### Aim of the exercise
Please check the three statements that follow against the text on NASCAR below, answering yes or no for each and quoting the exact words that decide it. (a) The exhibition races at Twin Ring Motegei and Suzuka Japan were a great success. (b) Executives at Red Bull Racing make the personnel decisions. (c) Before Team Red Bull Racing, another sponsor had already owned a whole team.

### Text shown
The statement that NASCAR does not glean international attention may no longer be true. About ten years ago NASCAR tried exhibition races at Twin Ring Motegei and Suzuka Japan with little success. Fast forward ten years and NASCAR now has points-paying races for the Nationwide Series in Montreal, Canada and formerly Mexico City, Mexico. True, these sites are still in the Western Hemisphere and just north and south of the United States, but it is a start.
If you take a look at the drivers, many of their backgrounds are much different than the drivers of a few years ago. Sponsors have changed as well. The sport has moved from Winston and Goodwrench to M&M’s and Red Bull energy drinks. This is where the future of NASCAR lies.
Team Red Bull Racing is a new form of NASCAR team in the series. This team is not owned by a single owner or small group; it is owned by Red Bull. This is new to the sport because never before has a sponsor owned the whole team. From top to bottom, executives at Red Bull Racing make the personnel decisions, which brings us to the topic of Scott Speed.

### Data shown
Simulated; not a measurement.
{"material": "amorphous Hf₀.₈Ti₀.₂O₂ on GaN", "family": "amorphous insulators on GaN and silicon carbide", "design": {"channel": "GaN", "host": "Hf", "guest": "Ti", "share": 0.2, "nitrogen": 0}, "what": "one periodic stack of amorphous Hf₀.₈Ti₀.₂O₂ and GaN(0001), with two interfaces", "formula": "Ga120Hf28Ti7H18N120O79", "method": "Quenched from the melt with the learned potential PET-MAD, and partly relaxed in r²SCAN with the channel's inner planes held. The barriers use this stack's line-up, HSE06 edges for the channel, and dielectric-dependent PBE0 edges for the vibrating glass. The channel is two mirrored halves, whose backs are capped with hydrogen and face each other across a gap.", "check_against_measurements": {"summary": "Barriers for holes were compared with 18 photoemission values from three groups, mostly of simple oxides on GaN. A change of insulator within one group's values was 0.63 eV off, against 1.03 eV for predicting no change, but among the metal oxides alone it was hardly better than predicting no change. Barriers for electrons failed the same check (1.6 eV off, no better than no change), and oxynitrides, the interface's own dipole and the other properties are unchecked.", "properties": {"barrier for holes": {"bar": "missed, with an error in a change of 0.63 eV, where 0.5 was allowed and predicting no change gives 1.03", "least_change_taken_as_resolved": "0.65 eV"}}, "failed": {"barrier for electrons": "an error in a change of 1.63 eV, against a bar of 0.50 and 1.60 for predicting no change"}}, "known_limit": "Against 12 measured cases on GaN and SiC, ten of this method's conduction edges were within about 0.8 eV, as often high as low. MgO's was about 3 eV too low, and that of an oxide of Al and Ti 1.5 eV too high. So a change in the barrier for electrons between insulators was no better than predicting none.", "caveats": ["By our own rule, a cell is partly crystallised if its cations' strongest Bragg peak is over half a perfect crystal's. Glassy ones have 0.15 to 0.4 of it, and some lie between.", "The hybrid's gaps of these glasses can miss those of real films by about 2 eV either way. Silica's is 9.9 eV against a measured 8.9 (Afanas'ev and Stesmans, 2000), and MgO's barriers on GaN are 2.3 eV for holes and 0.1 for electrons, against a measured 1.2 and 2.8 (Supardan and colleagues, 2019)."], "against_photoemission": "This very pair wasn't compared. In the check's HfO₂ on GaN, the barrier for holes is 0.31 eV above the median of 2 series of measurements (whose values span 1.3 eV). This design may miss by another amount.", "quench_ps": 13.8, "partly_crystallised": false, "strongest_bragg_peak_of_the_cations": 0.364, "barriers_ev": {"electrons": 1.286, "holes": 1.153}, "r2scan_gap_at_one_k_point_ev": 2.416, "largest_force_left_ev_angstrom": 0.08, "structure_from_learned_potential": {"lattice_angstrom": [[9.567, 5.524, 0.0], [-9.567, 5.524, 0.0], [0.0, 0.0, 44.068]], "sites_fractional": [["Ga", 0.9988, 0.505, 0.6339], ["Ga", 0.1703, 0.8356, 0.6375], ["Ga", 0.9965, 0.9956, 0.6363], ["Ga", 0.1576, 0.3235, 0.6385], ["Ga", 0.33, 0.6607, 0.6342], ["Ga", 0.3236, 0.1642, 0.6355], ["Ga", 0.4939, 0.4983, 0.6366], ["Ga", 0.6611, 0.8322, 0.638], ["Ga", 0.4992, 0.9997, 0.6358], ["Ga", 0.6699, 0.335, 0.6352], ["Ga", 0.8285, 0.6641, 0.6391], ["Ga", 0.8286, 0.1648, 0.638], ["N", 0.1683, 0.6695, 0.6211], ["N", 0.3332, 0.0014, 0.6218], ["N", 0.1587, 0.1623, 0.6206], ["N", 0.3248, 0.4901, 0.622], ["N", 0.4967, 0.8308, 0.6221], ["N", 0.4971, 0.3314, 0.6234], ["N", 0.6626, 0.6665, 0.6229], ["N", 0.8287, 0.9983, 0.6231], ["N", 0.6651, 0.1662, 0.6216], ["N", 0.8326, 0.5051, 0.6205], ["N", 0.9988, 0.8281, 0.6234], ["N", 0.9957, 0.3325, 0.6231], ["Ga", 0.167, 0.6677, 0.5772], ["Ga", 0.3332, 0.9999, 0.5777], ["Ga", 0.1655, 0.1663, 0.5772], ["Ga", 0.3319, 0.4977, 0.5777], ["Ga", 0.5004, 0.8333, 0.5777], ["Ga", 0.4996, 0.333, 0.5782], ["Ga", 0.6668, 0.667, 0.5784], ["Ga", 0.8326, 0.9999, 0.5784], ["Ga", 0.6669, 0.1667, 0.5776], ["Ga", 0.8333, 0.5016, 0.5771], ["Ga", 0.9997, 0.8319, 0.5786], ["Ga", 0.9996, 0.3326, 0.5783], ["N", 0.0, 0.5, 0.5632], ["N", 0.1667, 0.8333, 0.5632], ["N", 0.0, 0.0, 0.5632], ["N", 0.1667, 0.3333, 0.5632], ["N", 0.3333, 0.6667, 0.5632], ["N", 0.3333, 0.1667, 0.5632], ["N", 0.5, 0.5, 0.5632], ["N", 0.6667, 0.8333, 0.5632], ["N", 0.5, 0.0, 0.5632], ["N", 0.6667, 0.3333, 0.5632], ["N", 0.8333, 0.6667, 0.5632], ["N", 0.8333, 0.1667, 0.5632], ["Ga", 0.0, 0.5, 0.5188], ["Ga", 0.1667, 0.8333, 0.5188], ["Ga", 0.0, 0.0, 0.5188], ["Ga", 0.1667, 0.3333, 0.5188], ["Ga", 0.3333, 0.6667, 0.5188], ["Ga", 0.3333, 0.1667, 0.5188], ["Ga", 0.5, 0.5, 0.5188], ["Ga", 0.6667, 0.8333, 0.5188], ["Ga", 0.5, 0.0, 0.5188], ["Ga", 0.6667, 0.3333, 0.5188], ["Ga", 0.8333, 0.6667, 0.5188], ["Ga", 0.8333, 0.1667, 0.5188], ["N", 0.1667, 0.6667, 0.5043], ["N", 0.3333, 1.0, 0.5043], ["N", 0.1667, 0.1667, 0.5043], ["N", 0.3333, 0.5, 0.5043], ["N", 0.5, 0.8333, 0.5043], ["N", 0.5, 0.3333, 0.5043], ["N", 0.6667, 0.6667, 0.5043], ["N", 0.8333, 1.0, 0.5043], ["N", 0.6667, 0.1667, 0.5043], ["N", 0.8333, 0.5, 0.5043], ["N", 0.0, 0.8333, 0.5043], ["N", 1.0, 0.3333, 0.5043], ["Ga", 0.1667, 0.6667, 0.4599], ["Ga", 0.3333, 1.0, 0.4599], ["Ga", 0.1667, 0.1667, 0.4599], ["Ga", 0.3333, 0.5, 0.4599], ["Ga", 0.5, 0.8333, 0.4599], ["Ga", 0.5, 0.3333, 0.4599], ["Ga", 0.6667, 0.6667, 0.4599], ["Ga", 0.8333, 1.0, 0.4599], ["Ga", 0.6667, 0.1667, 0.4599], ["Ga", 0.8333, 0.5, 0.4599], ["Ga", 0.0, 0.8333, 0.4599], ["Ga", 1.0, 0.3333, 0.4599], ["N", 0.0, 0.5, 0.4454], ["N", 0.1667, 0.8333, 0.4454], ["N", 0.0, 0.0, 0.4454], ["N", 0.1667, 0.3333, 0.4454], ["N", 0.3333, 0.6667, 0.4454], ["N", 0.3333, 0.1667, 0.4454], ["N", 0.5, 0.5, 0.4454], ["N", 0.6667, 0.8333, 0.4454], ["N", 0.5, 0.0, 0.4454], ["N", 0.6667, 0.3333, 0.4454], ["N", 0.8333, 0.6667, 0.4454], ["N", 0.8333, 0.1667, 0.4454], ["Ga", 0.0, 0.5, 0.4009], ["Ga", 0.1667, 0.8333, 0.4009], ["Ga", 0.0, 0.0, 0.4009], ["Ga", 0.1667, 0.3333, 0.4009], ["Ga", 0.3333, 0.6667, 0.4009], ["Ga", 0.3333, 0.1667, 0.4009], ["Ga", 0.5, 0.5, 0.4009], ["Ga", 0.6667, 0.8333, 0.4009], ["Ga", 0.5, 0.0, 0.4009], ["Ga", 0.6667, 0.3333, 0.4009], ["Ga", 0.8333, 0.6667, 0.4009], ["Ga", 0.8333, 0.1667, 0.4009], ["N", 0.1667, 0.6667, 0.3864], ["N", 0.3333, 1.0, 0.3864], ["N", 0.1667, 0.1667, 0.3864], ["N", 0.3333, 0.5, 0.3864], ["N", 0.5, 0.8333, 0.3864], ["N", 0.5, 0.3333, 0.3864], ["N", 0.6667, 0.6667, 0.3864], ["N", 0.8333, 1.0, 0.3864], ["N", 0.6667, 0.1667, 0.3864], ["N", 0.8333, 0.5, 0.3864], ["N", 0.0, 0.8333, 0.3864], ["N", 1.0, 0.3333, 0.3864], ["H", 0.3333, 1.0, 0.3633], ["H", 0.1667, 0.1667, 0.3633], ["H", 0.3333, 0.5, 0.3633], ["H", 0.5, 0.8333, 0.3633], ["H", 0.6667, 0.6667, 0.3633], ["H", 0.6667, 0.1667, 0.3633], ["H", 0.8333, 0.5, 0.3633], ["H", 0.0, 0.8333, 0.3633], ["H", 1.0, 0.3333, 0.3633], ["Ga", 0.0005, 0.4998, 0.9976], ["Ga", 0.1656, 0.8316, 0.0014], ["Ga", 0.0036, 0.0007, 0.0009], ["Ga", 0.1646, 0.3337, 0.0003], ["Ga", 0.3304, 0.6645, 0.0003], ["Ga",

### Completed task
(a) No: "with little success". (b) Yes: "executives at Red Bull Racing make the personnel decisions". (c) No: "never before has a sponsor owned the whole team".